Real-Time Operations of Autonomous Mobility- on-Demand Services With Inter-and Intra-Zonal Relocation

Abstract

In the context of shared connected autonomous vehicles (SCAVs), the relocation of idle vehicles is a crucial issue for the operation of autonomous mobility-on-demand (AMoD) services. Unlike traditional human-chauffeured taxis, AMoD operations are fully controllable by central systems and not affected by unpredictable human driver behavior. To address the spatial-temporal imbalance between supply and demand and optimize the level of service while minimizing agency costs, we propose a real-time AMoD relocation model. However, vehicle-specific control every second for large fleet sizes may cause computational burdens for the control center. To overcome this, we present a bi-level framework that decomposes the original system-level problem into an inter-zonal relocation problem for the entire service area and an intra-zonal relocation problem for each zone. This reduces the decision space to periodic inter- and intra-zonal relocation of idle vehicles. Using real-world taxi operation data from Daejeon City, Korea, we demonstrate the proposed method via agent-based simulations, assuming that SCAVs replace existing taxis. The results show that the method can significantly reduce the total generalized cost for both users and the agency.
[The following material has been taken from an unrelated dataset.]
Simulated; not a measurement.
{"formula": "Ca3Ga2Si4", "space_group": "C2/m", "property": "Bader charges", "method": {"name": "r²SCAN, with Bader's analysis of the density", "program": "our DFT code", "known_error": "In our tests on over 100 crystals, our DFT code's and VASP's mean charges of an element differed by 0.01 e in the median, and by about 0.3 e at most, in perchlorates, where our DFT code's match a calculation with all the electrons."}, "notes": ["A Bader charge is not an oxidation state: in a salt it's usually smaller, and in an alloy it also counts how the atoms share the space.", "Our own script averages the atoms' charges, and gives any maximum of the density on a bond between two like atoms of a non-metal or metalloid to those atoms.", "Electrons between the atoms, as in an electride, count as an atom's unless the density has a maximum there."], "structure": {"cell": {"a": 11.205, "b": 4.118, "c": 8.247, "beta": 96.74}, "sites": [["Ca", "2a", 0, 0, 0], ["Ca", "4i", 0.3327, 0, 0.3298], ["Ga", "4i", 0.3967, 0, 0.729], ["Si", "4i", 0.0645, 0, 0.3988], ["Si", "4i", 0.2769, 0, 0.9477]], "relaxed_in": "r²SCAN", "starting_structure": "a calculated one from the Alexandria database"}, "values": {"mean_charges_e": {"Ca": 1.36, "Ga": -0.49, "Si": -0.77}, "mean_basin_volumes_Å3": {"Ca": 14.3, "Ga": 22.7, "Si": 25.1}}, "ground_state": {"method": "r²SCAN", "program": "our DFT code", "energy_above_hull_meV_per_atom": 30, "magnetic_order": "none"}, "run_times": {"this_property": ["Our DFT code, r²SCAN single point with Bader charges (9 atoms, 480 k-points): 13 s on 16 vCPUs (AMD EPYC)."]}}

Through a sensitivity analysis, we investigate how the performance varies depending on the zone size, inter- and intra-zonal relocation interval, and demand uncertainty and discuss the observed tradeoff. The intended contribution is twofold: first, we propose a novel computationally feasible method that can efficiently operate AMoD systems in real time; second, we provide a closed-form analytical formulation that can help decision-makers explicitly understand the relationship between the cost components and the decision factors.